Amari Cooper – Alshon Jeffery scored last week, but Kevin King had him on lockdown for most of the night. This week Amari Cooper will either be shadowed him King or Alexander. Both provide tough matchups; Alexander shut down Emmanuel Sanders in Week 3. Cooper can overcome these matchups, but it’s a tough one. The Cowboys will likely run Zeke into the ground against the Packers terrible rush defense. He’ll be in my lineups, but I’ll lower my expectations.
Marquez Valdes-Scantling – MVS gets a bump with Davante Adams likely missing this week, but he has a tough matchup seeing mostly Byron Jones on the left side. He’ll have his opportunities against Chidobe Awuzie on the right side on around 35% of his routes. It’s also possible MVS slides to the right side where Davante Adams normally lines up and sees Awuzie most of the night. MVS is more of a potential volume play as the defacto #1 WR. Jake Kumerow will likely play in 3 WR sets on the outside as he’s back at practice; he’s been a favorite of Rodgers, and he’ll likely get some opportunity as well.
DJ Chark – Chark has played really well this year, and he impresses me more with every game. Chris Harris did not shadow him last week, and he had a TD called back. He might not get the shadow from James Bradberry this week, but I think it makes sense to, especially with him being Gardner Minshew’s favorite target. I’ll start Chark as a WR3 this week, but tempering my expectations in a potential tough matchup.
Keenan Allen – Allen will likely be shadowed by Chris Harris, but he actually doesn’t follow into the slot – this is basically the opposite of what he was doing last season. This means Allen will likely see him on about 50% of routes, and will be free of his coverage on the other 50%. With that being said, the Broncos have been pretty good against slot WRs this year; Allen isn’t a guy you bench obviously, as he can overcome any matchup.
Tyrell Williams – Williams is banged up, but if he plays, he has a tough matchup where he primarily lines up against Prince Amukamara, but will have less of a tough time on the other side against Kyle Fuller. Williams will be about 50% against Amukamara, and the other 50% agaist Fuller and Buster Skrine, so it’s not the worst matchup for him… as long as the Raiders can keep Derek Carr upright.

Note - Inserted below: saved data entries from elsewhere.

A fitted model's guesses for known or invented materials (not calculations):

Ni1 Np1 S3 Tl1 (Cmcm)
functional: ML-r²SCAN
mean phonon frequency: 163 cm-1

Ca3 Pd4 Ta7 (C2/m)
functional: ML-r²SCAN
minimum plasma energy ħω_p: 1.81 eV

Juju Smith-Schuster – Juju has it rough right now with Mason Rudolph, but a turnaround is always possible. The Ravens haven’t been good against slot WRs, giving up the 6th most fantasy points to the position. Let’s hope for some more volume – if that gets fixed, you should have your Juju back.
Josh Jacobs – Dalvin Cook took 14 carries for 35 yards last week. Aaron Jones went 13 for 39. If Josh Jacons was involved in the passing game, maybe we’d have some hope with the Bears giving up the 4th most receptions to RBs… but he’s not, so we’ll have to depend on him getting volume. Do you expect Derek Carr to move the ball against this defense to set up Jacobs in good position to score? I’m looking for other options if possible.
AJ Brown – After 2 TDs last week, you might think about starting him this week, but without much volume and seeing a lot of Tre White this week, I’ll leave him on my bench or the waiver wire.
Terry McLaurin – McLaurin’s great, but I don’t want to test Stephon Gilmore. The QB situation is up in the air, and there can be a change mid-game once again. With McLaurin recovering from a hamstring injury, things don’t point to anything positive for McLaurin this week.